| EXERCISE DETAILS |
What is needed is an exact copy of the line that contains "Experimentally, FK (Fm-3m)" and of all later lines to the end of the records below, with no other lines.

--- --- ---

Simulation summary

Task: estimate the PBEsol0 result for Ge$_{8}$LiN$_{12}$Na$_{3}$ (Cm).
Answer: calculated band gap 4.7 eV

Q: What does DFT-PBE give for a (11-20)-oriented surface of InP$_{3}$Sb$_{2}$ (P-6m2) (4.7-Å-thick slab)?
A: The work function is 4.7 eV.

Q: What does DFT-PBE give for RhRu (R-3m)?
A: The calculated band gap is 0.0 eV.

Q: What does DFT (LDA) give for the (001) surface of InNbO4 (P2/c) (10.3 Å film)?
A: The surface energy is 1.6 J/m2.

Q: What does DFT-PBEsol give for a (110)-oriented surface of cubic NZr (4.8-Å-thick slab)?
A: The density of states within about 0.2 eV of the Fermi level is 0.572 states/eV per atom.

Task: estimate the DFT-PBEsol result for Fe substituting for Pt in A15 Nb3Pt (Pm-3n) (12.5% Fe).
Answer: density of states within about 0.4 eV of the Fermi level 1.000 states/eV per atom, spin polarisation near the Fermi level 2.16 %, net spin moment of the cell 0.349 μB and largest spin moment on one atom 0.885 μB

Q: What does DFT-PBEsol give for a (11-20)-oriented surface of AsO$_{6}$PbSb (P312) (5.2-Å-thick slab)?
A: The electron affinity is 3.6 eV.

Task: estimate the DFT (LDA) result for a neutral Mo vacancy (V$_\text{Mo}$) (site 3 of 4) in Mo$_{4}$S$_{4}$Se$_{3}$Te (P3m1) (36-atom supercell, referenced to the pure elements) (remark: doubtful: it includes the strain energy of another functional's geometry).
Answer: defect formation energy 5.9 eV

Task: estimate the DFT-PBEsol result for neutral antisite S on the Se sublattice (S$_\text{Se}$) in Pb$_{2}$S$_{3}$SeSn$_{2}$ (P1) (32-atom supercell, referenced to the pure elements).
Answer: defect formation energy -0.1 eV

Task: estimate the DFT-PBE result for Na3SbSe2S2 (Fmm2).
Answer: energy of formation -0.8 eV/atom

Task: estimate the DFT-PBEsol result for a (001) film of Co (about 14 Å thick, with Ni for the outermost Co).
Answer: net moment 1.4 μB/atom

Q: What does DFT-PBEsol give for a (100)-oriented surface of MoSi2-type PdTi$_{2}$ (I4/mmm) (4.6-Å-thick slab)?
A: The surface energy is 2.4 J/m2.

Measurements on the (001) surface of O2Ti (P42/mnm) find an ionisation energy of 7.36 eV (single crystal, (001) face, photoelectron spectroscopy).
Q: What does DFT-PBE give for a (001)-oriented surface of rutile (O$_{2}$Ti) (5.8-Å-thick slab)?
A: The ionization energy is 6.7 eV.

Q: What does PET-OMat-S (machine-learned potential) give for In2PSb (P3m1)?
A: The elastic constant C44 is 13.44 GPa, the Poisson's ratio (Hill average) is 0.315, the Vickers hardness (empirical estimate) is 2.817 GPa, the longitudinal speed of sound in a polycrystal is 3.694 km/s, the transverse speed of sound in a polycrystal is 1.921 km/s and the elastic Debye temperature is 202.8 K.

Task: estimate the DFT-PBEsol result for CoFe$_{4}$ (C2/c).
Answer: energy of formation 0.0 eV/atom

Task: estimate the rSCAN result for a neutral P interstitial in GaP (I-4m2) (under +1.2% of biaxial strain in the (001) plane, 32-atom cell, P-rich) (remark: doubtful: it includes the strain energy of another functional's geometry).
Answer: defect formation energy 4.0 eV

Experimentally, FK (Fm-3m) has an ionisation energy of 10.44 eV (photoelectric threshold).
Task: estimate the DFT-PBE result for a (001)-oriented surface of rocksalt FK (8.1-Å-thick slab).
Answer: ionization energy 6.0 eV

Measurements on BaO3Ti (perovskite) find a band gap of 3.2 eV (approximate, undoped).
Q: What does DFT-PBEsol give for a P atom occupying an O lattice site (P$_\text{O}$) (next to 2 Ti) in orthorhombic BaO$_{3}$Ti (site fraction 1/18) (remark: doubtful)?
A: The calculated widest gap near the Fermi level is 0.713 eV.

Q: What does optB88-vdW give for a (100)-oriented surface of T′-phase CuLa$_{2}$O$_{4}$ (5.9-Å-thick slab) (remark: doubtful: it includes the strain energy of another functional's geometry)?
A: The surface energy is 1.2 J/m2.

Q: What does RPBE give for a slab cut parallel to the (001) plane of MnP (thickness of about 9 Å, with substitution of the outermost P by As)?
A: The net moment is 1.0 μB/atom.

Q: What does SCAN give for the neutral S self-interstitial (S$_\text{i}$) in CdPbSSe (R3m) (28-atom supercell, referenced to the pure elements) (remark: doubtful: it includes the strain energy of another functional's geometry)?
A: The defect formation energy is 1.2 eV.

Task: estimate the vdW-DF result for a two-dimensional (2D) nanosheet of InTe (R3m) (thickness 1 layer).
Answer: ionization energy 5.4 eV

Task: estimate the DFT-PBE result for WC-type CMo.
Answer: density of states within about 0.2 eV of the Fermi level 0.213 states/eV per atom and mean Fermi velocity 5.598 10⁵ m/s

Task: estimate the rVV10 result for a two-dimensional (2D) nanosheet of 1T-CrTe$_{2}$ (thickness 1 layer).
Answer: net moment 0.8 μB/atom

--- --- ---

| YOUR SOLUTION |
Experimentally, FK (Fm-3m) has an ionisation energy of 10.44 eV (photoelectric threshold).
Task: estimate the DFT-PBE result for a (001)-oriented surface of rocksalt FK (8.1-Å-thick slab).
Answer: ionization energy 6.0 eV

Measurements on BaO3Ti (perovskite) find a band gap of 3.2 eV (approximate, undoped).
Q: What does DFT-PBEsol give for a P atom occupying an O lattice site (P$_\text{O}$) (next to 2 Ti) in orthorhombic BaO$_{3}$Ti (site fraction 1/18) (remark: doubtful)?
A: The calculated widest gap near the Fermi level is 0.713 eV.

Q: What does optB88-vdW give for a (100)-oriented surface of T′-phase CuLa$_{2}$O$_{4}$ (5.9-Å-thick slab) (remark: doubtful: it includes the strain energy of another functional's geometry)?
A: The surface energy is 1.2 J/m2.

Q: What does RPBE give for a slab cut parallel to the (001) plane of MnP (thickness of about 9 Å, with substitution of the outermost P by As)?
A: The net moment is 1.0 μB/atom.

Q: What does SCAN give for the neutral S self-interstitial (S$_\text{i}$) in CdPbSSe (R3m) (28-atom supercell, referenced to the pure elements) (remark: doubtful: it includes the strain energy of another functional's geometry)?
A: The defect formation energy is 1.2 eV.

Task: estimate the vdW-DF result for a two-dimensional (2D) nanosheet of InTe (R3m) (thickness 1 layer).
Answer: ionization energy 5.4 eV

Task: estimate the DFT-PBE result for WC-type CMo.
Answer: density of states within about 0.2 eV of the Fermi level 0.213 states/eV per atom and mean Fermi velocity 5.598 10⁵ m/s

Task: estimate the rVV10 result for a two-dimensional (2D) nanosheet of 1T-CrTe$_{2}$ (thickness 1 layer).
Answer: net moment 0.8 μB/atom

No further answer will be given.